**WORK TO COMPLETE:** Below are the records. List every line holding the word "within".

**GIVEN RECORDS:**
When La1 N2 P1 (C2/c, #15) is calculated with AMSET without the carriers' screening of phonons (r²SCAN's bands fitted to HSE06's, with spin-orbit coupling), the Fröhlich scattering fraction for holes in the impurity-free crystal at 600 K is 93 %, the p-type power factor anisotropy at 600 K (AMSET, best-axis peak over worst-axis value at the same doping) is 5.5, the (S²σ)_max for hole doping along the highest-PF axis (AMSET, T = 600 K) is 11.7 μW/(cm K²), the AMSET electrical conductivity at 600 K for a hole concentration of 10¹⁹ cm⁻³ is 3 S/cm and the hole drift mobility μ computed using AMSET at a carrier density of 10¹⁹ cm⁻³ and 600 K is 2 cm²/Vs. We ran DFT (r2SCAN) on K3Ta12O31 (Pm) and found that its ρ is 7.68 g/cm^3, its E_compound − E_competing phases is 78 meV atom⁻¹, its cohesive energy (E_coh) is 7.01 eV/atom and its DOS(E_F) is 0.01 per eV per atom. When a (352)-oriented surface of vysotskite (palladium sulfide) is calculated with DFT (r2SCAN) (remark: may be polar), the surface energy σ is 0.98 J/m². We ran DFT (r2SCAN) on Bi1 O3 Zn1 (R3, #146) and found that its ρ is 8.44 g/cm^3, its E_compound − E_competing phases is 116 meV atom⁻¹ and its cohesive energy (E_coh) is 3.65 eV/atom. When Nd₂O₂(CO₃) (neodymium oxycarbonate) (Cmcm, #63) is calculated with r²SCAN+rVV10, the volume is 13.5 Å³/atom. Experiment gives SrS (Fm-3m) a volume of 27.14 Å³/atom (diffraction). We ran r²SCAN+rVV10 on B1 strontium sulfide and found that its volume is 27.2 Å³/atom. In experiments on InGeTe3 (R-3), the thermal conductivity is 1.083 W/(m K) (polycrystal, 300 K, less the electrons' part, total conductivity less the Wiedemann-Franz electronic part). When InGeTe3 (P-31m) is calculated with Boltzmann equation in r²SCAN+rVV10, the Wigner coherence term as a fraction of the total lattice thermal conductivity at room temperature (r2SCAN, Boltzmann transport) is 5.89 %, the κ_L,max/κ_L,min at room temperature (r2SCAN, BTE) is 2.96, the κ_lat along the lowest-conductivity axis (T = 300 K, BTE, r²SCAN) is 0.76 W/(m·K), the r2SCAN BTE mode-averaged phonon linewidth normalized by frequency at room temperature is 2.74 % and the average lattice thermal conductivity at room temperature (r2SCAN+rVV10) is 1.75 W/(m·K). We ran hybrid DFT (HSE06) on Ba2 O10 Rb1 Ta3 (P4/mmm, #123) and found that its calculated VBM–CBM gap is 3.45 eV. We ran DFT (r2SCAN) on Ba3 O12 Ta4 (Im3̄m, #229) and found that its thermal-conductivity-weighted median phonon mean free path at room temperature from r2SCAN BTE calculations is 34.6 nm and its four-phonon (4ph) share of scattering among the phonons responsible for heat transport at room temperature from the Peierls–Boltzmann equation in r2SCAN is 3.8 %. We ran r²SCAN+U on O6 Sc1 V2 (P2₁/c, #14) and found that its heat of formation is -2.83 eV/atom. When S1 Se1 Zr1 (P3m1, #156) is calculated with Boltzmann equation in r²SCAN+rVV10, the Wigner coherence term as a fraction of the total lattice thermal conductivity at room temperature (r2SCAN, Boltzmann transport) is 1.00 %, the κ_L,max/κ_L,min at room temperature (r2SCAN, BTE) is 3.98, the κ_lat along the lowest-conductivity axis (T = 300 K, BTE, r²SCAN) is 3.15 W/(m·K), the r2SCAN BTE mode-averaged phonon linewidth normalized by frequency at room temperature is 2.40 % and the average lattice thermal conductivity at room temperature (r2SCAN+rVV10) is 9.4 W/(m·K). We ran HSE06 with spin-orbit coupling where it matters, over all directions on As3 Ga5 Se3 (Pmm2, #25) and found that its m_e* is 0.12 m_0. When Al2 Re1 (Fddd, #70) is calculated with DFT (r2SCAN) (remark: the magnetic order is undecided), the net spin moment is 0.17 μ_B/atom. When Tb₂S₃ (terbium(III) sulfide) (Pnma, #62) (wavelength: 950, thickness: 2000, diameter: 20, bias: 3, gap: HSE06, bands: semilocal) is calculated with HSE06, without spin-orbit coupling (remark: 4f levels left out), the calculated absorber energy bandgap (E_g) in the photodiode is 1.15 eV. When the Mg1 Rh4 Sc3 (0001) surface (R3̄m, #166) is calculated with DFT (r2SCAN), the surface energy σ is 1.96 J/m². As measured, ZnO (P63mc) has a thermal conductivity of 54 W/(m K) (single crystal, along c, 300 K). When wurtzite ZnO (P63mc) (temperature: 300) is calculated with DFT (PBEsol), the c-axis lattice thermal conductivity at room temperature (BTE, PBEsol) is 50.10 W/(m·K).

Simulation summary

compound  space group  case  expt.  theory  remark  result
monoclinic MgZnAl4O8  Cm, #8  neutral V_O (site 1 of 8), pure-element reservoirs, 28-atom supercell  -  MACE-MPA-0 (machine-learned potential)  -  energy of formation 7.17 eV
tetragonal GeSiO4  I4_1md, #109  -  -  PBE  -  cell volume per atom 9.0 Å³ per atom
NdLaTe6  -  sheet  -  PBEsol  -  work function Φ 5.12 eV
trigonal Ge3Si  P3m1, #156  neutral V_Ge (site 8 of 9), cell size N_atoms = 48  -  PBEsol  -  mean radial displacement of the defect's first coordination shell (positive outward) -0.350 Å; largest atomic shift in the host crystal 0.399 Å
cubic NaLiBa2H6  Fm-3m, #225  Cd_Na, 1 of 4 replaced  -  PBE  -  unit-cell edge length a 8.255 Å; doped-site bond distance d_avg, averaged over the 6 nearest neighbours 2.030 Å; lattice volume change on a per-atom basis 0.238 %
monoclinic Si(001) slab  C2/m, #12  slab thickness 20.4 Å, H-passivated  -  HSE06@PBE  -  ionization energy 4.93 eV
orthorhombic CdZnGeS4  Imma, #74  -  -  PBE  doubtful  Hill shear modulus 21.86 GPa; E_Hill 59.19 GPa; Poisson's ratio from the Hill-averaged bulk and shear moduli 0.354; longitudinal sound speed in the polycrystalline material 4.735 km s⁻¹; speed of sound (shear waves, polycrystal) 2.253 km s⁻¹; elastic-constant Debye temperature TD 274.1 K
rhombohedral Sb2Te3  R-3m, #166  sheet, 1-layer  -  r²SCAN  doubtful: it includes the strain energy of another functional's geometry  formation enthalpy -0.11 eV per atom
corundum-type Ti2O3  R-3c  (0001) surface, 9.3 Å film  Ti2O3 (R-3c): work function = 3.9 eV (single crystal, (10-12) face, UHV cleaved)  RPBE  -  work function Φ 2.44 eV
thortveitite-type Mg2As2O7(110) slab  -  film 10.3 angstroms in thickness  -  PBE  doubtful: the cells may differ in a second way, such as a distortion that only some of them made, so their differences needn't come from the stated change  E_surf 0.40 J m⁻²
rhombohedral C  R-3m, #166  sheet, thickness of 3 layers  C (graphene): band gap = 0.5 eV (monolayer, film, epitaxial layer periodically bonded to SiC substrate, grown at 1360 C; not free-standing graphene, angle-resolved photoemission)  r²SCAN  -  calculated VBM–CBM gap 0.00 eV
trigonal HfSeTe  P3m1, #156  sheet, thickness of 5 layers  -  PBE+D3(BJ)  -  average nearest-neighbour interatomic distance 2.734 Å; separation of the outermost nuclei along the surface normal 28.99 Å; mean interlayer d-spacing 6.433 Å
tetragonal Ti4CN3  P4/mmm, #123  -  -  PBE  -  DOS within ~0.4 eV of EF 0.378 states/eV per atom
α-quartz GeO2  -  -  -  mBJ  doubtful  harmonic mean of the directional hole effective masses 5.774 m0
alpha-PtO2  P-3m1, #164  Br_O, 1 of 18 replaced  -  PBE+D3(BJ)  doubtful  c lattice constant 4.564 Å
monoclinic In2Ga2AlAs2P3  Cm, #8  -  -  PBEsol  -  cell volume per atom 23.1 Å³ per atom
B33 ZrNi  -  -  formation enthalpy = -101 kJ/mol (298 K, direct synthesis calorimetry)  r²SCAN  doubtful: it includes the strain energy of another functional's geometry  formation enthalpy -0.46 eV per atom
HfNbCN  R3m  Si substituting for C, under +1.5% of biaxial strain in the (0001) plane, 1 in 7  -  PBEsol  -  unit-cell edge length a 3.211 Å; c lattice constant 15.73 Å; doped-site bond distance d_avg, averaged over the 6 nearest neighbours 2.450 Å; lattice volume change on a per-atom basis 2.101 %
monoclinic SnGe3Si2N8  Pm, #6  neutral V_N (site 1 of 8), cell size N_atoms = 28  -  PBE  doubtful  net spin magnetisation per cell 0.207 μ_B; maximum local spin moment 0.036 μ_B
tetragonal In2AlSb3(100) slab  I-4m2, #119  film 6.8 angstroms in thickness  -  PBEsol  doubtful  work function Φ 4.66 eV
rhombohedral GeBiSbSe4  R3m, #160  sheet, thickness of 2 layers  -  HSE06  doubtful: the step to a band edge, which was taken from another method's bands, may not hold here  calculated VBM–CBM gap 0.00 eV
InScO3  P63/mmc  neutral O vacancy (4-fold site), 30-atom cell  -  PBEsol  -  mean radial displacement of the defect's first coordination shell (positive outward) 0.007 Å; largest atomic shift in the host crystal 0.163 Å
beta-GaS  P63/mmc  sheet, 1 layer  -  PBE+D3  -  E_vac − E_CBM 3.84 eV
SnSi4C5  P3m1  neutral Si vacancy (site 3 of 4), 30-atom cell, from the pure elements  -  PBE+D3  doubtful: it includes the strain energy of another functional's geometry  energy of formation 7.39 eV
orthorhombic TaWMo(100) slab  Fmm2, #42  film 4.8 angstroms in thickness  -  PBE  doubtful: it includes the strain energy of another functional's geometry  E_surf 3.53 J m⁻²
orthorhombic YScAlInN4  Pmm2, #25  -  -  PBEsol  -  crystal density 5.821 g cm⁻³; average nearest-neighbour interatomic distance 2.202 Å; unit-cell edge length a 3.234 Å; lattice constant b 4.594 Å; c lattice constant 6.369 Å; average bond length from In to its 6 closest atoms 2.269 Å
MnP-type NiSi  Pnma, #62  -  -  AM05  -  DOS within ~0.2 eV of EF 0.263 states/eV per atom
cubic Ga4Sb3As  P-43m, #215  -  GaAs0.25Sb0.75 (alloy, F-43m): band gap = 0.68 eV (polycrystal, 300 K, optical)  PBEsol  -  calculated VBM–CBM gap 0.00 eV
3R-NbS2  R3m  sheet, 4 layers  -  PBE+D3(BJ)  -  work function Φ 6.10 eV
In2GaAsSb2  Imm2  (010) surface, 13.3 Å film  -  PBEsol  -  E_surf 0.47 J m⁻²
orthorhombic HfSnO4(010) slab  Cmmm, #65  film 3.4 angstroms in thickness  -  PBEsol  -  E_surf 2.10 J m⁻²
trigonal HfZrNbN3  P3m1, #156  -  -  r²SCAN  -  cell volume per atom 11.5 Å³ per atom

**EXPECTED OUTPUT:**
tetragonal Ti4CN3  P4/mmm, #123  -  -  PBE  -  DOS within ~0.4 eV of EF 0.378 states/eV per atom
MnP-type NiSi  Pnma, #62  -  -  AM05  -  DOS within ~0.2 eV of EF 0.263 states/eV per atom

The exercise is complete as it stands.